Task:
Which lines below hold the word "approximately"? Report each one.

Source data:
Simulation summary

Na2AgPO4 in I-42m
functional: HSE
calculated band gap: 3.39 eV

MgZr2Pt in P4mm, (110)-oriented surface, 11.7 Å thick film
functional: HSE
calculated band gap: 0.00 eV

Nb5W3 in Cmmm
functional: HISS
calculated band gap: 0.00 eV

Cs2CaCdI6 in P-3m1
functional: TASK
calculated band gap: 3.74 eV

SrPd4Si2 in P42/mnm
functional: HSE12s
calculated band gap: 0.00 eV

Ta5Mo4 in I4/mmm
functional: HSE12
calculated band gap: 0.00 eV

La2Sb in I4/mmm, (100)-oriented surface, 4.6 Å thick film
functional: WC
calculated band gap: 0.00 eV
measured: bulk La2Sb (I4/mmm): band gap = 0 eV (a metal, no gap)

ZrNbO4 in C2/m, (001)-oriented surface, 19.2 Å thick film
functional: r2SCAN-L
remark: doubtful: a missing or small moment may come from starting with too little spin, or none
calculated band gap: 0.00 eV

TaAu5, (10-10) film, about 13 Å thick ({11-20} on the underlying hexagonal axes), with Cu for the outermost Au
functional: GGA-PBEsol
calculated band gap: 0.00 eV

SrTe in P63/mmc
functional: DFT-LDA
calculated band gap: 1.76 eV
measured: SrTe (Fm-3m): smallest direct gap = 3.6 eV (optical spectroscopy)

hexagonal Laves phase Be2Re, (10-10)-oriented surface, 7.5 Å thick film
functional: HISS
calculated band gap: 0.00 eV

AgCoF4 in Cmmm, (010)-oriented surface, 7.2 Å thick film
functional: GGA-PBEsol
remark: not the ground state
calculated band gap: 0.00 eV

Pt3TeS4Se in R3, two-dimensional (2D) nanosheet, layer number N = 1
functional: DFT-LDA
calculated band gap: 1.45 eV

Ca2Cu3Zn in P63/mmc
functional: WC
calculated band gap: 0.00 eV

CaLa2Ag3Au3 in P-62m
functional: r2SCAN+D4+SOC
calculated band gap: 0.00 eV

Gd3CuO6 in P-1, (110) surface, 11.8 Å film
functional: HISS
remark: doubtful: the cells may differ in a second way, such as a distortion that only some of them made, so their differences needn't come from the stated change
calculated band gap: 2.57 eV

Mg2RhCoSb2 in Ibam
functional: HSE
calculated band gap: 0.00 eV

TiNiGe2 in P4/nmm, (100) surface, 7.4 Å film
functional: HSE03
calculated band gap: 0.00 eV

Zr8C3N2 in C2/m, (110) surface, 5.6 Å film
functional: HSE
calculated band gap: 0.00 eV

orthorhombic-I HfO2 in Pbca, (010)-oriented surface, 5.0 Å thick film
functional: r²SCAN
calculated band gap: 4.39 eV
measured: bulk HfO2 (phase not stated): band gap = 5.65 eV (300 K)

CeFe2P2 in I4/mmm
functional: mBEEF
calculated band gap: 0.00 eV

SrCa3Zn2 in P4/mmm, (101)-oriented surface, 14.3 Å thick film
functional: GGA-PBEsol
calculated band gap: 0.00 eV

CrAl12, (001) film, about 8 Å thick
functional: GGA-PBEsol
calculated band gap: 0.00 eV

Sn2NiF6 in P-3, (10-10)-oriented surface, 15.2 Å thick film
functional: HSE
calculated band gap: 4.42 eV

Hf2TaSi2 in P4/mbm, (100) surface, 16.9 Å film
functional: DFT-LDA
calculated band gap: 0.00 eV

TiVN2 in P4/mmm
functional: optPBE-vdW
calculated band gap: 0.00 eV

Ag2SnS2Se in Cmc21
functional: DFT-LDA
remark: doubtful: the gap is so narrow that the bands may be crossed or inverted
calculated band gap: 0.03 eV

CdHfF6, slab cut parallel to the (001) plane, approximately 8 Å thick
functional: DFT-LDA
calculated band gap: 5.17 eV

GaVO4 in C2/m, (001) surface, 6.2 Å film
functional: HSE
calculated band gap: 3.89 eV

Si2C in I41/amd, (110)-oriented surface, 4.6 Å thick film
functional: HSE03
calculated band gap: 0.32 eV

TaNb2Mo3 in Amm2, (010) surface, 6.4 Å film
functional: HSE
calculated band gap: 0.00 eV

Mg2ZrTi, slab cut parallel to the (110) plane, approximately 8 Å thick, with Zn on the outermost Mg sites
functional: r²SCAN
calculated band gap: 0.00 eV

c-Si, pair made of Zn on a lattice site and the Fe interstitial, charge 0, spin 2, about Cs symmetry, nucleus: Fe with 1 Zn at 2.41 Å and 9 Si at 2.48 to 2.91 Å, part of the defect and with the most spin; r2SCAN on HSE06 geometries; net spin on the atom (in its Voronoi cell): 2.855 electrons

Computed values

r²SCAN predicts that Mg2Cd3Te5 (I-4m2) has a calculated energy band gap of 1.81 eV. Experiment gives Cd0.6Mg0.4Te (alloy, F-43m) a band gap of 2.35 eV (film, 5 K).
PBEsol+DMFT predicts that GaMn$_2$Ta (Fm-3m) has a calculated energy band gap of 0.00 eV.
HSE06+D3 gives CClF3 (Cmc21) (at 6 GPa) a calculated energy band gap of 8.77 eV.
r²SCAN gives AuIr$_5$ (Cmmm) a calculated energy band gap of 0.00 eV.
HISS predicts that PbHg2SeTe2 (I4/mmm) has a calculated energy band gap of 0.00 eV.
DFT-LDA gives C$_{14}$H$_{10}$Br$_2$ (P2$_1$/c) (under 0.5 GPa) a calculated energy band gap of 3.31 eV.
GGA-PBEsol gives Ca$_3$SO$_6$ (R-3) (with the lattice vectors of Ca$_3$SeO$_6$) a calculated energy band gap of 3.34 eV.
HSE predicts that PtP (R-3m) (biaxially strained by -4.5% in the (0001) plane) has a calculated energy band gap of 0.00 eV.
GGA-PBEsol predicts that lead nickelate (PbNiO$_3$) (Pm-3m) has a calculated energy band gap of 0.00 eV.
BLYP gives perovskite-type cadmium metagermanate a calculated energy band gap of 1.06 eV.
HSE predicts that PbAu$_2$ (Fm-3m) has a calculated energy band gap of 0.00 eV. Experimentally, PbAu2 (Fd-3m) has a band gap of 0 eV (a metal, no gap).
GGA-PBEsol predicts that ordered Mg$_{0.4}$Cd$_{0.2}$Zn$_{0.4}$S (I-4m2) has a calculated energy band gap of 2.18 eV.
HSE12s gives magnesium boron nitride (Mg$_3$BN$_3$) (P4/mmm) (biaxially strained by -2% in the (001) plane) a calculated energy band gap of 1.61 eV.
HISS gives CuMo$_2$Al$_3$ (P4/mmm) (with the lattice vectors of Ti$_3$Mo$_2$Cu) a calculated energy band gap of 0.00 eV.
DFT-LDA predicts that germanium-IV has a calculated energy band gap of 0.00 eV.
HSE06+D3(BJ) predicts that V$_3$HfS$_5$Te$_3$ (P3m1) has a calculated energy band gap of 0.00 eV.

Calculated properties

orthorhombic Ga1 O6 Sc3 (Cmc21)
functional: r²SCAN
isochoric specific heat at 298 K: 0.623 J/(g K)

tetragonal Al1 F1 O4 Sr3 (I4/mcm)
functional: r²SCAN
isochoric specific heat at 298 K: 0.492 J/(g K)

orthorhombic In1 N4 P1 Zn2 (Pmn21)
functional: r²SCAN
isochoric specific heat at 298 K: 0.413 J/(g K)

monoclinic Ag1 F5 Fe1 (C2/c)
functional: r²SCAN+U
isochoric specific heat at 298 K: 0.577 J/(g K)

FeSeS (Pmn21)
functional: r²SCAN
isochoric specific heat at 298 K: 0.387 J/(g K)

monoclinic O4 W1 Y1 (C2)
functional: r²SCAN+U
isochoric specific heat at 298 K: 0.339 J/(g K)

monoclinic Ge1 Na2 O4 Zn1 (Pc)
functional: r²SCAN
isochoric specific heat at 298 K: 0.631 J/(g K)

monoclinic Se6 Sn1 Te2 (C2/m)
functional: r²SCAN+rVV10
isochoric specific heat at 298 K: 0.256 J/(g K)

α-Li2MnSnS4
functional: r²SCAN
isochoric specific heat at 298 K: 0.558 J/(g K)

hexagonal Cu1 Ge1 Ho3 S7 (P63)
functional: r²SCAN
isochoric specific heat at 298 K: 0.318 J/(g K)

LuOBr (P4/nmm)
functional: r²SCAN+rVV10
isochoric specific heat at 298 K: 0.238 J/(g K)

rhombohedral lanthanum chromium borate (LaCr3(BO3)4) (R32)
functional: r²SCAN+U
isochoric specific heat at 298 K: 0.578 J/(g K)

First-principles data

## ZrPt2Se5Te (Cm)
HSE06 results
theoretical minimum vertical band gap: 1.016 eV

## Pb2NbN3 (C2/c)
r2SCAN-L results
theoretical minimum vertical band gap: 1.577 eV

## MoF6 (P-31m)
HSE06+D3 results
theoretical minimum vertical band gap: 6.111 eV

## LaYO2Te (I4mm), (001)-plane biaxial strain: -0.8%
r2SCAN+rVV10 results
theoretical minimum vertical band gap: 2.679 eV

## Ca2LaAsO6 (P21/c)
HSE06 results
theoretical minimum vertical band gap: 5.184 eV

## MgCd3Zn2Se6 (Cm), (001)-plane biaxial strain: -1%
AK13 results
theoretical minimum vertical band gap: 2.446 eV

## Cu2MoTe4 (I-42m)
GW (G0W0@HSE06) results
theoretical minimum vertical band gap: 1.020 eV

## LaTaN2O (Fmmm), +1.5% (100) biaxial strain, out-of-plane dimension fixed
B3PW91 results
theoretical minimum vertical band gap: 1.994 eV
measured: unstrained LaTaN2O (alloy, Imma): band gap 2.0 eV (optical measurement)

## NaLiWO4 (I-4)
evGW0@r2SCAN results
theoretical minimum vertical band gap: 7.986 eV

## CaLaAuSSe2 (Cmcm), at 6 GPa
HSE06 results
theoretical minimum vertical band gap: 1.976 eV

## CdBH5 (C2/c)
SOGGA results
theoretical minimum vertical band gap: 2.310 eV

## InGaO3 (C2/c)
HSE06 results
theoretical minimum vertical band gap: 3.335 eV
measured: InGaO3 (β-Ga2O3 type, C2/m): band gap 3.3 eV (approximate)

## Lu2O3 (Cmcm), -3% biaxial strain in the (010) plane, other dimensions held
r2SCAN+rVV10 results
theoretical minimum vertical band gap: 2.788 eV
measured: unstrained Lu2O3 (Ia-3): band gap 5.5 eV (optical edge)

## CdPb5O6, ultrathin sheet, with the lattice vectors of CdSn5O6
HSE06 results
theoretical minimum vertical band gap: 2.904 eV

## C8H6Te2 (P2_1/c)
PBEsol+D3(BJ) results
theoretical minimum vertical band gap: 2.190 eV

## LiHg2TlSe4 (I-42m), with the lattice vectors of LiHg2TlS4
LDA results
theoretical minimum vertical band gap: 0.164 eV

## ZrSn2S4Se2 (C2/m), +3% biaxial strain in the (001) plane
r2SCAN0 results
theoretical minimum vertical band gap: 1.919 eV

## Zn2HgSe3 (P1), with the lattice vectors of Zn2HgS3
HSE06 results
theoretical minimum vertical band gap: 1.623 eV
hole effective mass mh* harmonically averaged over directions: 0.552 m0

## CuH3NBr (P21)
PBEsol+D3(BJ) results
theoretical minimum vertical band gap: 1.304 eV

## Cd3Zn2SSe4 (R3m)
SCAN0 results
theoretical minimum vertical band gap: 2.500 eV

## Sb4TeSe3I4 (P3m1)
TPSSh results
theoretical minimum vertical band gap: 1.652 eV

## In4Ga2Se5S (P3m1), +1.2% [1-100] uniaxial strain
r2SCAN+D3(BJ) results
theoretical minimum vertical band gap: 0.784 eV

## Cd4SSe2Te (Pmm2), under 2 GPa pressure
PBEsol results
theoretical minimum vertical band gap: 0.390 eV

## Mg2Hg4SSe5 (P3m1), (0001)-plane biaxial strain: -1%
ωB97X results
theoretical minimum vertical band gap: 4.487 eV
low-temperature orthorhombic NiLa<sub>2</sub>O<sub>4</sub> | r²SCAN (remark: doubtful: it includes the strain energy of another functional's geometry) | E<sub>f</sub> -2.97 eV atom⁻¹
PdPt<sub>5</sub>Te<sub>9</sub>S<sub>3</sub> [Cm, no. 8] | rev-vdW-DF2 | E<sub>f</sub> -0.33 eV atom⁻¹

Completed task:
CdHfF6, slab cut parallel to the (001) plane, approximately 8 Å thick
Mg2ZrTi, slab cut parallel to the (110) plane, approximately 8 Å thick, with Zn on the outermost Mg sites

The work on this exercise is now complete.